The shared European currency neared its all-time high of $1.2927 of Feb. 18, trading at $1.2867 in late dealings in New York versus $1.2821 late Wednesday.
Higher oil prices have raised doubts about the strength of the U.S. economy, adding new concerns on top of high U.S. trade and budget deficits, factors that have weighed on the dollar for months.
"The dollar is under pressure from various points of view," said Commerzbank economist Michael Schubert. Recent U.S. jobs figures have disappointed, he said.
"Sentiment on the sustainability of the U.S. recovery is rather negative," he said, with the market seizing on negative news about the dollar and ignoring positive data. Some of the movement, he said, was "herd instinct," with traders selling because they feared it would go down further.
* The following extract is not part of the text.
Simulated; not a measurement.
{"formula": "Ti2Mn2RhIrGe2", "space_group": "P-4m2", "property": "relaxed structure and formation energy", "method": {"name": "r²SCAN", "program": "dft", "known_error": "On alloys and other crystals with few anions or none in our tests, it missed measured formation enthalpies by 0.05 eV per atom and volumes by 1.5% on average. Its competing phases and elements may have used any of our builds. Put on one zero, their energies agreed within 0.13 meV per atom in nine of ten, but about one magnetic run in fifty ended in another state."}, "notes": ["A learned potential took the relaxation's first steps, and DFT finished it. No distortion of lower symmetry was looked for, except any that an order of spins or orbitals brings, so the crystal may be unstable against one.", "The values with spin–orbit coupling rest on a further run, with no atom moved. All the others leave it out.", "The hull is built from a list of measured and predicted phases of these elements, in the same method. Most of those were relaxed by a learned potential and then loosely by DFT, which in a few left the potential's cell as it was.", "In our tests the cohesive energies of 22 transition metals missed by 0.4 eV per atom on average, and a compound carries its elements' errors in proportion.", "A label such as Mn1 counts that element's sites, in the structure's order.", "Our list of phases has no other structure of this formula, so none was compared.", "In an intermetallic compound, boride, carbide or silicide of a transition metal, the gap in r²SCAN can be too wide as well as too narrow."], "caution": "Some of these results are doubtful; see the notes after them.", "structure": {"cell": {"a": 4.211, "c": 5.956}, "sites": [["Ti", "2g", 0, 0.5, 0.2499], ["Mn", "1a", 0, 0, 0], ["Mn", "1c", 0.5, 0.5, 0.5], ["Rh", "1b", 0.5, 0.5, 0], ["Ir", "1d", 0, 0, 0.5], ["Ge", "2g", 0, 0.5, 0.7527]], "relaxed_in": "r²SCAN", "before_relaxation": {"source": "a calculated one from the Open Quantum Materials Database", "space_group": "P-4m2", "cell": {"a": 4.236, "c": 5.993}, "sites": [["Ti", "2g", 0, 0.5, 0.2491], ["Mn", "1a", 0, 0, 0], ["Mn", "1c", 0.5, 0.5, 0.5], ["Rh", "1b", 0.5, 0.5, 0], ["Ir", "1d", 0, 0, 0.5], ["Ge", "2g", 0, 0.5, 0.7519]]}}, "values": {"formation_energy_eV_per_atom": -0.515, "energy_above_hull_meV_per_atom": 152, "cohesive_energy_eV_per_atom": 5.03, "band_gap_eV": 0.39, "gap_is_direct": true, "least_direct_gap_eV": 0.39, "density_g_per_cm3": 10.16, "volume_Å3_per_atom": 13.2, "magnetic_order": "none", "formation_energy_with_spin_orbit_eV_per_atom": -0.511, "band_gap_with_spin_orbit_eV": 0.4, "least_direct_gap_with_spin_orbit_eV": 0.4, "dimensions_of_bonding": 3, "is_polar": false, "nearest_neighbours_Å": {"Mn–Ge": 2.57, "Rh–Ge": 2.57, "Ti–Ir": 2.58, "Ti–Mn": 2.58}, "neighbours": {"Ti": "4 Mn at 2.58 Å, 2 Rh at 2.58 Å, 2 Ir at 2.58 Å and 6 Ge (1 at 2.96, 4 at 2.98 and 1 at 2.99 Å)", "Mn1": "4 Ge at 2.57 Å, 4 Ti at 2.58 Å, 4 Rh at 2.98 Å and 2 Ir at 2.98 Å", "Mn2": "4 Ti at 2.58 Å, 4 Ge at 2.59 Å, 4 Ir at 2.98 Å and 2 Rh at 2.98 Å", "Rh": "4 Ge at 2.57 Å, 4 Ti at 2.58 Å and 6 Mn at 2.98 Å", "Ir": "4 Ti at 2.58 Å, 4 Ge at 2.59 Å and 6 Mn at 2.98 Å", "Ge": "4 Mn (2 at 2.57 and 2 at 2.59 Å), 2 Rh at 2.57 Å, 2 Ir at 2.59 Å and 6 Ti (1 at 2.96, 4 at 2.98 and 1 at 2.99 Å)"}, "lowest_mixture_of_other_formulas": [{"formula": "TiMnGe", "space_group": "P-62m", "share_of_atoms": 0.375, "formation_energy_eV_per_atom": -0.582, "structure_is_from": "the Materials Project"}, {"formula": "TiMnIr2", "space_group": "Fm-3m", "share_of_atoms": 0.25, "formation_energy_eV_per_atom": -0.777, "structure_is_from": "the Materials Project"}, {"formula": "MnRhGe", "space_group": "P-62m", "share_of_atoms": 0.188, "formation_energy_eV_per_atom": -0.528, "structure_is_from": "the Materials Project"}, {"formula": "TiRhGe", "space_group": "Ima2", "share_of_atoms": 0.188, "formation_energy_eV_per_atom": -0.833, "structure_is_from": "the Materials Project"}], "energy_above_that_mixture_meV_per_atom": 152}, "notes_on_the_results": {"notes": ["With a gap as narrow as this crystal's, r²SCAN can put the wrong valley lowest, as it does in Ge.", "The formation energy is relative to ω-Ti (lower in r²SCAN than its usual form), antiferromagnetic δ-Mn (lower in r²SCAN than its usual form), fcc Rh, fcc Ir and diamond Ge.", "This is the lowest state found from six collinear starts. With the two compared states relaxed and with the full k-points, the best magnetic state is ferrimagnetic, with moments of up to 3.3 μB, and lies 109 meV per Mn higher.", "The band gap is direct, at Γ. The conduction bands are as low at M, to within 0.01 eV.", "Spin–orbit coupling changes the gap by at most a third, and on average narrows the direct gaps by under a third of the least one, so the bands are taken not to be inverted by it."]}, "run_times": {"relaxation_and_ground_state": ["The learned potential PET-OMat, first guess at the structure, which DFT may not use (8 atoms): 10 s on 4 vCPUs (AMD EPYC).", "r²SCAN single point, 7 runs (8 atoms): from 6 s (108 k-points) to 34 s (768 k-points, spin-polarised) on 4 vCPUs (AMD EPYC), summing to 1.8 min.", "r²SCAN single point, 3 runs (16 atoms, spin-polarised, light settings): from 14 s (200 k-points) to 35 s (256 k-points) on 16 vCPUs (AMD EPYC), summing to 77 s.", "r²SCAN relaxation (8 atoms, 245 k-points, 5 steps): 18 s on 4 vCPUs (AMD EPYC).", "r²SCAN relaxation (8 atoms, 294 k-points, spin-polarised, 8 steps): 27 s on 16 vCPUs (AMD EPYC).", "r²SCAN single point, 3 runs (8 atoms, spin-polarised, light settings): from 51 s (392 k-points) to 82 s (512 k-points) on 4 vCPUs (AMD EPYC), summing to 3.2 min.", "r²SCAN single point with band energies, 2 runs (8 atoms, 216 k-points): 12 s (bands at 13 k-points) and 18 s (bands at 123 k-points) on 4 vCPUs (AMD EPYC).", "r²SCAN+SOC single point with band energies (8 atoms, 108 k-points, bands at 10 k-points): 19 s on 4 vCPUs (AMD EPYC).", "r²SCAN+SOC single point with band energies (8 atoms, 108 k-points, with a search for the band edges over many further k-points): 10 s on 16 vCPUs (AMD EPYC).", "Together these used 55 vCPU-minutes."]}}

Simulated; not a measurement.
{"formula": "CeTm3S6", "space_group": "P2_1/m", "property": "relaxed structure and formation energy", "method": {"name": "r²SCAN", "program": "our DFT code", "known_error": "On compounds of trivalent lanthanides with 4f in the core in our tests, it missed measured volumes by 1.5% and five formation enthalpies by 0.1 eV per atom on average."}, "notes": ["A learned potential took the relaxation's first steps, and DFT finished it. No distortion of lower symmetry was looked for, except any that an order of spins or orbitals brings, so the crystal may be unstable against one.", "The hull is built from a list of measured and predicted phases of these elements, in the same method. Most of those were relaxed by a learned potential and then loosely by DFT, which in a few left the potential's cell as it was.", "A label such as Tm1 counts that element's sites, in the structure's order.", "Our list of phases has no other structure of this formula, so none was compared.", "Tm is calculated as trivalent, with its 4f electrons held in the core, so their moment and levels are left out. Its PAW file is pslibrary's, regenerated with an added f projector that was set by agreement with VASP.", "Holding 4f in the core leaves false steps in formation energy from one lanthanide to the next. The energy above the hull mostly cancels these steps. r²SCAN leaves the 4f electron of trivalent Ce at the Fermi level, which can make an insulator a metal. A partly filled 4f shell has several states in r²SCAN, and a calculation can end in one that is up to 0.1 eV per atom above the lowest. A frozen 4f shell overstates the lanthanides' contraction. In our r²SCAN tests against measured cells, insulators' volumes were typically 2% too large with Pr or Nd and 1 to 2% too small with Dy to Tm, against 0.5% too large with Y, La or Lu. Tm's empty 4f level may really lie below the conduction band, and narrow the gap.", "Its gap is called direct or indirect in the zone of the magnetic cell, which is twice as large as the crystal's primitive cell and folds its bands.", "Beside the open 4f shell of trivalent Ce, Eu or Yb, the gap in r²SCAN usually opens at the 4f levels, and was 4 to 8 times too narrow in our tests on five oxides.", "r²SCAN can choose the wrong magnetic order, or give one to a crystal that really has none.", "The moment on Ce is the spin alone, without the orbital moment, which opposes the spin and is usually larger."], "caution": "Some of these results are doubtful; see the notes after them.", "values": {"formation_energy_eV_per_atom": -2.428, "energy_above_hull_meV_per_atom": 0, "band_gap_eV": 0.5, "gap_is_direct": true, "least_direct_gap_eV": 0.5, "density_g_per_cm3": 6.06, "volume_Å3_per_atom": 22.99, "magnetic_order_without_the_4f_moments_of_Tm": "antiferromagnetic", "kind_of_order_is_decided_in_this_method": false, "net_moment_without_the_4f_moments_of_Tm_μB_per_formula_unit": 0.0, "dimensions_of_bonding": 3, "is_polar": false, "nearest_neighbours_Å": {"Tm–S": 2.62, "Ce–S": 2.9}, "neighbours": {"Ce": "8 S at 2.90 to 3.04 Å", "Tm1 and Tm2": "6 S at 2.62 to 2.75 Å [TmS₆ octahedron, angles 83 to 99°]", "Tm3": "7 S at 2.65 to 2.89 Å", "S1": "2 Tm at 2.89 Å and 3 Ce (2 at 2.90 and 1 at 2.95 Å)", "S2 and S3": "4 Tm at 2.64 to 2.86 Å", "S4": "3 Tm (2 at 2.73 and 1 at 2.82 Å) and 2 Ce at 3.04 Å", "S5": "3 Tm (2 at 2.62 and 1 at 2.69 Å) and 1 Ce at 2.99 Å", "S6": "3 Tm (1 at 2.68 and 2 at 2.75 Å) and 2 Ce at 3.03 Å"}, "shortest_distances_of_other_pairs_Å": {"Ce–Tm": 3.95, "Ce–Ce": 3.95, "Tm–Tm": 3.95}, "lowest_mixture_of_other_formulas": [{"formula": "Tm2S3", "space_group": "Ia-3", "share_of_atoms": 0.5, "formation_energy_eV_per_atom": -2.407, "structure_is_from": "the Materials Project"}, {"formula": "CeTmS3", "space_group": "Cmcm", "share_of_atoms": 0.5, "formation_energy_eV_per_atom": -2.428, "structure_is_by_analogy": true}], "energy_above_that_mixture_meV_per_atom": -11}, "structure": {"cell": {"a": 10.968, "b": 3.95, "c": 11.221, "beta": 108.91}, "sites": [["Ce", "2e", 0.0502, 0.25, 0.1955], ["Tm", "2e", 0.1612, 0.25, 0.5875], ["Tm", "2e", 0.4436, 0.25, 0.3335], ["Tm", "2e", 0.6787, 0.25, 0.001], ["S", "2e", 0.1208, 0.25, 0.9636], ["S", "2e", 0.3931, 0.25, 0.5572], ["S", "2e", 0.478, 0.25, 0.1116], ["S", "2e", 0.7307, 0.25, 0.7704], ["S", "2e", 0.8018, 0.25, 0.2511], ["S", "2e", 0.9181, 0.25, 0.5914]], "relaxed_in": "r²SCAN", "before_relaxation": {"source": "a calculated one from the Materials Project", "space_group": "P2_1/m", "cell": {"a": 10.972, "b": 3.934, "c": 11.224, "beta": 108.72}, "sites": [["Ce", "2e", 0.0504, 0.25, 0.195], ["Tm", "2e", 0.161, 0.25, 0.5875], ["Tm", "2e", 0.4433, 0.25, 0.3336], ["Tm", "2e", 0.6789, 0.25, 0.0005], ["S", "2e", 0.1212, 0.25, 0.9648], ["S", "2e", 0.3931, 0.25, 0.5577], ["S", "2e", 0.4784, 0.25, 0.1121], ["S", "2e", 0.7311, 0.25, 0.7699], ["S", "2e", 0.8028, 0.25, 0.2503], ["S", "2e", 0.9179, 0.25, 0.5916]]}}, "notes_on_the_results": {"notes": ["One compound that might be among its lowest competing phases, CeTmS₃ (from the Materials Project, space group Pnma, with 60 atoms in its primitive cell), went uncalculated, so the energy above the hull may be too low.", "The formation energy is relative to fcc Ce, hcp Tm (taken without spin, though weak 5d moments would lower it by about 25 meV per atom) and orthorhombic S₈.", "The relaxed crystal is itself among the listed phases, one from the Materials Project, and the Materials Project or the COD lists a sample in its space group.", "The magnetic order is undecided, since the states that were compared may fill their orbitals differently."]}, "run_times": {"relaxation_and_ground_state": ["The learned potential PET-OMat, first guess at the structure, which DFT may not use (20 atoms): 9 s on 4 vCPUs (AMD EPYC).", "Our DFT code, r²SCAN single point (20 atoms, 24 k-points, spin-polarised): 60 s on 4 vCPUs (AMD EPYC).", "Our DFT code, r²SCAN single point, 15 runs: from 19 s (20 atoms, 90 k-points, light settings) to 9.3 min (40 atoms, 48 k-points, spin-polarised, light settings) on 16 vCPUs (AMD EPYC), summing to 31 min.", "Our DFT code, r²SCAN single point (40 atoms, 48 k-points, spin-polarised): 17 min on 32 vCPUs (AMD EPYC).", "Our DFT code, r²SCAN relaxation (20 atoms, 90 k-points, spin-polarised, 9 steps): 4.5 min on 16 vCPUs (AMD EPYC).", "Our DFT code, r²SCAN relaxation (40 atoms, 24 k-points, spin-polarised, 5 steps): 14 min on 32 vCPUs (AMD EPYC).", "Our DFT code, r²SCAN relaxation, with its SCF unconverged (40 atoms, 24 k-points, spin-polarised): 3.6 min on 16 vCPUs (AMD EPYC).", "Our DFT code, r²SCAN single point, with its SCF unconverged (40 atoms, 48 k-points, spin-polarised): 16 min on 16 vCPUs (AMD EPYC).", "Our DFT code, r²SCAN single point with band energies, with its SCF unconverged, 4 runs (40 atoms, 48 k-points, spin-polarised): from 10 min (bands at 117 k-points) to 22 min (bands at 29 k-points) on 16 vCPUs (AMD EPYC), summing to 64 min.", "Our DFT code, r²SCAN single point with band energies, 2 runs (40 atoms, 48 k-points, spin-polarised): 16 min (bands at 117 k-points) and 17 min (bands at 29 k-points) on 32 vCPUs (AMD EPYC).", "Together these used 66 vCPU-hours."]}}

In late New York trading, the dollar bought 1.1876 Swiss francs, down from 1.1938 late Wednesday; 1.2072 Canadian dollars, down from 1.2084; and 106.08 Japanese yen, down from 106.15.
Meanwhile, British pound slipped to $1.8437, down from $1.8474 Wednesday.
The dollar recovered some early losses sustained in the European session during afternoon trading, easing off of intraday highs as oil prices plunged. On the New York Mercantile Exchange, crude oil for December delivery fell $2.06 to settle at $48.82 -- the first time prices settled below $49 a barrel since Sept. 24.
Some economists have said that Bush, re-elected Tuesday, is a long-term downward factor for the dollar. Bush's administration has talked the dollar down in an effort to save jobs by boosting U.S. exports, which benefit from a weaker currency. The administration has also presided over budget and trade deficits that are one factor weighing on the dollar.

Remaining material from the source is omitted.